Defining and Writing Learning Objectives

Learning goals and objectives help you develop a set of performance expectations, which then enable you to develop content that is appropriate for your instruction. With skills to prioritize and organize learning goals, you can build a teaching foundation to ensure that you can guide and measure student learning.

Thus, it is critical to know:

  • What should students learn? 
  • How will students demonstrate what they have learned?
  • How will students learn for future learning?

To properly assess student learning, it is essential to create defined and attainable outcomes.

Learning objectives measure behaviors and anticipated outcomes as a result of instruction and require that a teacher: 

  • Decide what activities and behaviors will be monitored.
  • Give students the opportunity to demonstrate what they know.
  • Discuss with students how they did on assessments.

With these ideas in mind, you will have a frame and a guide to assessment. This process will inform your teaching practice.

Writing Learning Objectives

One way to think about writing learning objectives is to think about it in the following process:

A (audiences), B (behaviors), C (conditions), D (degree)

(A) Audience: Who are you addressing? What are the individual learning needs as well as any group needs? Example: the incoming class of grade eight students will be able to understand how the library classifies books.

(B) Behaviors: What do the students have to do in order to show that they have learned the lesson?  Example: identify parts of the library to answer questions about using it as a resource for learning.

(C) Condition: What, for example, are the conditions or steps necessary for identifying how a student will identify the parts of the library. For example, after participating in a 50-minute orientation session, the students will:

  •  Name the services available to help them with their information needs.
  •  Locate the library resources.
  • Access the online catalog and index pages. Practice searching in the library.

(D) Degree: As a teacher, you have to decide what level your students are at.  Under what circumstances will the learning take place? What skills will be demonstrated to show that learning is occurring? What is the expected level of accomplishment?

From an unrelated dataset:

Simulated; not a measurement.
{"formula": "CeCo2Ge2", "space_group": "I4/mmm", "property": "Bader charges", "method": {"name": "r²SCAN, with Bader's analysis of the density", "program": "our DFT code", "known_error": "In our tests on over 100 crystals, our DFT code's and VASP's mean charges of an element differed by 0.01 e in the median, and by about 0.3 e at most, in perchlorates, where our DFT code's match a calculation with all the electrons."}, "notes": ["A Bader charge is not an oxidation state: in a salt it's usually smaller, and in an alloy it also counts how the atoms share the space.", "Our own script averages the atoms' charges, and gives any maximum of the density on a bond between two like atoms of a non-metal or metalloid to those atoms.", "Electrons between the atoms, as in an electride, count as an atom's unless the density has a maximum there.", "The remaining notes are on the crystal's structure and ground state.", "r²SCAN leaves the 4f electron of trivalent Ce at the Fermi level, which can make an insulator a metal. A partly filled 4f shell has several states in r²SCAN, and a calculation can end in one that is up to 0.1 eV per atom above the lowest.", "r²SCAN can give a metal moments that are too large, or that the real one lacks, and can choose the wrong order."], "caution": "The crystal's structure or ground state is in some doubt; see the notes after the results.", "structure": {"cell": {"a": 4.144, "c": 9.631}, "sites": [["Ce", "2a", 0, 0, 0], ["Co", "4d", 0, 0.5, 0.25], ["Ge", "4e", 0, 0, 0.364]], "relaxed_in": "r²SCAN", "starting_structure": "a calculated one from the Materials Project"}, "values": {"mean_charges_e": {"Ce": 1.53, "Co": -0.27, "Ge": -0.5}, "mean_basin_volumes_Å3": {"Ce": 19.7, "Co": 13.7, "Ge": 17.8}}, "ground_state": {"method": "r²SCAN", "program": "our DFT code", "energy_above_hull_meV_per_atom": 0, "magnetic_order": "ferrimagnetic"}, "notes_on_the_results": {"notes": ["The remaining notes are on the crystal's structure and ground state.", "Learned potentials relaxed some other structures of this formula and put them higher, and DFT didn't calculate them, so one may still be lower."]}, "run_times": {"this_property": ["Our DFT code, r²SCAN single point with Bader charges (5 atoms, 1,152 k-points, spin-polarised): 1.7 min on 4 vCPUs (AMD EPYC)."]}}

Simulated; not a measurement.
{"material": "Cmcm Sr₃Sn₂O₇(100) on Fd-3m Ge(100)", "family": "junctions of semiconductors and insulators", "design": {"substrate": "Ge", "film": "Sr3Sn2O7", "fit": 1}, "method": "One abrupt interface between two stoichiometric slabs in vacuum, at 0 K, with the film strained to the substrate. Indices are on the axes of each space group's standard setting. Each crystal was relaxed beforehand in r²SCAN+rVV10 in VASP. The learned potential PET-MAD ranked its faces and endings, and with D3 chose the arrangement, and but for magnetic metals and some other magnets set the film's thinning and inner displacements and each slab's far face, which DFT holds as they are. r²SCAN+rVV10 in our DFT code (PAW, 480 eV, dipole correction) relaxed up to 6 Å on each side of the interface, and the same atoms of each slab alone, for up to three pairs of endings. The values are those of the pair with the highest work of separation less the cost of its two cuts, which is the potential's less what the bare slabs gain in DFT. Band edges are those of the unstrained bulk crystals in HSE06, plus any spin–orbit shift from r²SCAN in VASP, lined up by the atoms' potentials in each slab's middle, and followed to the interface along any field there.", "check_against_measurements": {"summary": "The valence offsets were compared with published measurements on 103 pairs, whatever face was measured, and the conduction offsets on 40, many of them derived from measured gaps. They were 0.91 and 0.93 eV off (root mean square). Half of the valence offsets were within 0.38 eV, but 19 missed by over 1 eV, and the worst by 3.9 eV. Sorted afterwards, those with a face that is said to be made neutral by a partly filled plane, or with a warning of a field, did no better than predicting no change, and those with a gap of over 6 eV were about 1.2 eV off. The work and the dipole are unchecked. About a fifth of the library was added after this comparison: most of its magnets, ordered alloys and semimetals, every crystal of over 24 atoms, and those with Pr, Nd or a noble gas.", "properties": {"valence offset": {"bar": "missed, with a mean error in a change of 0.92 eV, against a bar of 0.35 and 1.76 for predicting no change", "least_change_taken_as_resolved": "0.95 eV"}, "conduction offset": {"bar": "missed, with a mean error in a change of 0.70 eV, against a bar of 0.35 and 1.42 for predicting no change", "least_change_taken_as_resolved": "0.95 eV"}}}, "known_limit": "Our DFT code often warns that a k-mesh, which is shifted off Γ, lacks the crystal's symmetry. For 107 bulk crystals with that warning, the HSE06 gaps were within 0.1 eV of VASP's. Its effect on the slabs is untested.", "warnings": ["Nothing tests how far the two crystals would react in time, or whether this interface could be grown. Other faces, endings or oxygen contents can give very different values."], "caution": "Some of these results are doubtful; see the notes after them.", "substrate": {"formula": "Ge", "space_group": "Fd-3m", "lattice_lengths_A": [5.658, 5.658, 5.658], "face": "(100)", "cells_in_the_ending": 1, "outer_planes_before_relaxing": "Ge, Ge at 1.4 Å, Ge at 2.8 Å", "hse06_gap_eV": 0.67, "r2scan_rvv10_gap_without_spin_orbit_coupling_eV": 0.44, "spin_orbit_coupling_included": true, "bare_ionisation_energy_eV": 4.52, "bare_electron_affinity_eV": 3.85}, "film": {"formula": "Sr3Sn2O7", "space_group": "Cmcm", "lattice_lengths_A": [20.533, 5.791, 5.709], "face": "(100)", "cells_in_the_ending": 1, "outer_planes_before_relaxing": "Sr₂O₂, Sn₂O₂ at 1.9 Å, O₂ at 2.3 Å", "on_the_relaxed_bare_face": "each element's outermost atom lies at a depth of 0.0 Å for O, 0.2 Å for Sr and 2.0 Å for Sn", "note": "The lattice lengths are the unstrained crystal's, and the bare levels the strained film's.", "hse06_gap_eV": 4.13, "r2scan_rvv10_gap_without_spin_orbit_coupling_eV": 3.16, "spin_orbit_coupling_included": true, "bare_ionisation_energy_eV": 5.2, "bare_electron_affinity_eV": 1.07}, "fit": "1 cell of Sr₃Sn₂O₇(100) on 2 of Ge(100), with [010] along [001], in 32.0 Å² and 84 atoms; the film is strained by −0.9% and −2.3% in the plane and +1.5% along its normal", "values": {"valence_offset_eV": -4.27, "conduction_offset_eV": -0.81, "work_of_separation_J_per_m2": 0.97, "shortest_distance_across_A": 2.01, "interface_dipole_eV": -3.59, "alignment": "a broken gap (type III), with the lower conduction edge in Sr₃Sn₂O₇ and the higher valence edge in Ge"}, "standard_errors": {"valence_offset_eV": 0.2, "conduction_offset_eV": 0.2, "interface_dipole_eV": 0.2}, "definitions": {"valence_offset_eV": "The film's valence edge less the substrate's.", "conduction_offset_eV": "The film's conduction edge less the substrate's.", "work_of_separation_J_per_m2": "The energy to part the interface into two relaxed slabs, with the film still strained.", "shortest_distance_across_A": "The shortest distance between an atom of the substrate and one of the film.", "interface_dipole_eV": "How far joining raises the film's levels against the substrate's, from where a common vacuum level puts them.", "standard_errors": "Rough allowances for tied endings, a field in a slab, charge in r²SCAN's bands or a semimetal's gap on the k-mesh. They aren't statistical, and leave out the method's own error."}, "search": ["the learned potential PET-MAD, with D3's dispersion, relaxed 32 placings, and has a work of separation of 1.16 J/m² for this one", "Ge ends, before relaxing and in one cell of its face, in Ge, Ge at 1.4 Å, Ge at 2.8 Å", "Sr₃Sn₂O₇ ends, before relaxing and in one cell of its face, in Sr₂O₂, Sn₂O₂ at 1.9 Å, O₂ at 2.3 Å", "the far face of Ge, away from the interface, is capped with hydrogen, which the count of atoms includes"], "other_endings": [], "bonding": "shortest distance across 2.01 Å (O–Ge, the film's atom first); contacts within 1.17 times their covalent radii and 0.7 Å of both atoms' shortest: O–Ge 6.2 per nm² at 2.01 Å, Sr–Ge 6.2 per nm² at 3.40–3.45 Å", "structure": {"cell_A": [[4.001, 4.001, 0.0], [-4.001, 4.001, 0.0], [0.0, 0.0, 56.0]], "symbols": "Ge Ge Ge Ge Ge Ge Ge Ge Ge Ge Ge Ge Ge Ge Ge Ge H H Ge Ge Ge Ge Ge Ge Ge Ge Ge Ge Ge Ge Ge Ge Ge Ge H H O O Sr Sr O O Sn Sn O O Sr Sr O O O O Sn Sn O O Sr Sr O O O O Sr Sr O O Sn Sn O O Sr Sr O O O O Sn Sn O O Sr Sr O O", "substrate_atoms": 36, "positions_from_the_learned_potential_A": [[0.01, 2.01, 7.76], [0.0, 0.01, 9.14], [-2.0, 4.01, 10.55], [2.0, 2.0, 11.97], [-0.0, 2.0, 13.39], [-0.0, 4.0, 14.8], [2.0, 4.0, 16.21], [-2.0, 6.0, 17.63], [0.0, 2.0, 19.04], [0.0, 0.0, 20.46], [-2.0, 4.0, 21.87], [-2.0, 6.0, 23.29], [-0.0, 1.99, 24.7], [-3.95, 4.0, 26.15], [-1.94, 4.03, 27.61], [1.24, 2.04, 28.87], [1.19, 2.02, 6.82], [-1.19, 2.01, 6.82], [0.01, 6.01, 7.76], [0.0, 4.01, 9.14], [2.0, 4.01, 10.55], [-2.0, 2.0, 11.97], [-0.0, 6.0, 13.39], [-0.0, 8.0, 14.8], [-2.0, 4.0, 16.21], [-2.0, 2.0, 17.63], [0.0, 6.0, 19.04], [-0.0, 4.0, 20.46], [2.0, 4.0, 21.87], [2.0, 6.0, 23.29], [0.0, 6.01, 24.71], [0.03, 3.99, 26.11], [2.02, 4.0, 27.55], [1.13, 5.99, 28.75], [1.19, 6.02, 6.82], [-1.19, 6.01, 6.82], [-0.02, 0.15, 49.18], [-0.43, 3.7, 49.18], [1.72, 1.88, 48.99], [1.83, 5.98, 48.99], [-0.23, 5.93, 47.43], [1.78, 3.93, 47.41], [3.77, 3.92, 47.16], [-0.22, 3.93, 47.16], [-2.22, 3.92, 46.85], [-0.22, 1.93, 46.84], [1.8, 5.95, 45.11], [1.75, 1.9, 45.11], [0.03, 4.2, 45.12], [3.52, 3.66, 45.12], [-2.22, 3.93, 43.38], [-0.22, 1.93, 43.39], [-0.22, 3.93, 43.08], [3.78, 3.92, 43.08], [-0.22, 5.93, 42.83], [1.78, 3.92, 42.84], [1.81, 5.95, 41.22], [1.75, 1.9, 41.22], [-0.42, 3.72, 41.03], [-0.02, 0.13, 41.03], [1.97, 2.13, 38.81], [1.58, 5.72, 38.81], [3.75, 3.9, 38.62], [-0.2, 3.95, 38.62], [-2.22, 3.93, 37.01], [-0.22, 1.92, 37.0], [1.78, 1.92, 36.75], [1.78, 5.93, 36.75], [-0.22, 5.93, 36.46], [1.78, 3.93, 36.45], [-0.17, 3.91, 34.76], [3.79, 3.88, 34.77], [-2.02, 2.22, 34.69], [1.51, 1.7, 34.69], [-0.24, 5.58, 32.86], [2.12, 3.94, 32.86], [1.76, 5.96, 32.68], [1.75, 1.94, 32.68], [-2.56, 3.94, 32.34], [-0.23, 2.27, 32.4], [-0.43, 4.04, 30.7], [3.59, 4.05, 30.68], [1.71, 5.69, 30.59], [-1.88, 6.09, 30.59]], "relaxed_positions_A": [[0.01, 2.01, 7.76], [0.0, 0.01, 9.14], [-2.0, 4.01, 10.55], [2.0, 2.0, 11.97], [0.0, 2.0, 13.39], [0.0, 4.0, 14.8], [2.0, 4.0, 16.21], [-2.0, 6.0, 17.63], [0.0, 2.0, 19.04], [0.0, 0.0, 20.46], [-2.0, 4.0, 21.87], [-2.0, 6.0, 23.29], [-0.0, 1.99, 24.7], [-3.96, 4.0, 26.13], [-1.95, 4.02, 27.6], [1.19, 2.04, 28.82], [1.19, 2.02, 6.82], [-1.19, 2.01, 6.82], [0.01, 6.01, 7.76], [0.0, 4.01, 9.14], [2.0, 4.01, 10.55], [-2.0, 2.0, 11.97], [0.0, 6.0, 13.39], [0.0, 8.0, 14.8], [-2.0, 4.0, 16.21], [-2.0, 2.0, 17.63], [0.0, 6.0, 19.04], [0.0, 4.0, 20.46], [2.0, 4.0, 21.87], [2.0, 6.0, 23.29], [0.0, 6.0, 24.7], [0.02, 3.99, 26.11], [2.04, 4.0, 27.54], [1.11, 5.98, 28.72], [1.19, 6.02, 6.82], [-1.19, 6.01, 6.82], [-0.0, 0.14, 49.16], [-0.42, 3.7, 49.16], [1.73, 1.88, 48.97], [1.84, 5.97, 48.97], [-0.22, 5.92, 47.41], [1.79, 3.93, 47.39], [3.79, 3.92, 47.14], [-0.21, 3.93, 47.14], [-2.21, 3.92, 46.83], [-0.2, 1.92, 46.81], [1.81, 5.95, 45.09], [1.77, 1.9, 45.09], [0.05, 4.19, 45.1], [3.53, 3.65, 45.1], [-2.21, 3.93, 43.36], [-0.21, 1.92, 43.37], [-0.21, 3.93, 43.06], [3.79, 3.92, 43.06], [-0.2, 5.92, 42.81], [1.79, 3.92, 42.81], [1.82, 5.94, 41.2], [1.77, 1.9, 41.2], [-0.41, 3.72, 41.01], [-0.01, 0.13, 41.01], [1.99, 2.13, 38.79], [1.6, 5.72, 38.79], [3.77, 3.9, 38.6], [-0.18, 3.94, 38.6], [-2.21, 3.92, 36.99], [-0.21, 1.92, 36.98], [1.79, 1.92, 36.73], [1.79, 5.93, 36.73], [-0.21, 5.93, 36.44], [1.79, 3.92, 36.43], [-0.15, 3.9, 34.69], [3.82, 3.86, 34.69], [-2.02, 2.22, 34.69], [1.53, 1.71, 34.69], [-0.24, 5.6, 32.87], [2.12, 3.95, 32.89], [1.76, 5.96, 32.66], [1.75, 1.95, 32.66], [-2.61, 3.95, 32.39], [-0.23, 2.34, 32.47], [-0.45, 4.04, 30.65], [3.58, 4.03, 30.63], [1.74, 5.72, 30.61], [-1.91, 6.08, 30.62]], "largest_force_eV_per_A": 0.022}, "notes_on_the_results": {"warnings": ["In r²SCAN's narrower gaps the two crystals' bands overlap, so charge that passes between them may make the offsets too small."]}, "run_times": ["structure search with the learned potential PET-MAD and D3 (84 atoms): 179 s on 16 vCPUs (AMD EPYC).", "r²SCAN+rVV10 potentials and edges of a bulk crystal in our DFT code, 2 runs (2 to 24 atoms): 3 to 11 s each on 16 vCPUs (AMD EPYC).", "HSE06 band edges of a bulk crystal in our DFT code (2 atoms): 4 s on 16 vCPUs (AMD EPYC).", "HSE06 band edges of a bulk crystal in our DFT code (24 atoms): 8 s on 60 vCPUs (AMD EPYC).", "r²SCAN+rVV10 relaxation of a slab in our DFT code, 3 runs (36 to 84 atoms): 28 to 309 s each on 16 vCPUs (AMD EPYC).", "r²SCAN+rVV10 single point of a slab in our DFT code, 3 runs (36 to 84 atoms): 27 to 115 s each on 16 vCPUs (AMD EPYC)."]}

Try to be as realistic as possible with the degree of competence. You don’t want to aim too low, but you want the tasks to allow for a margin of error and improvement. In this case, the objectives of the lesson will be met when students can access the library indexes and the catalog.

Often, when writing learning objectives, we are tempted to use the words “understand” or “appreciate” to say what the learner will be able to do. These are vague terms and not easily measurable. For the most effective assessment of the learning experience, use only measurable action verbs that clearly describe what you expect from the learner. When this information is shared with the students, they will have a strong understanding of what is expected of them and how they can demonstrate it.

In this particular example of a learning objective, the verbs “name”, “identify”, “locate”, “access”, and “practice” are activities and behaviors that are measurable.  We suggest that you write your learning objectives using action verbs.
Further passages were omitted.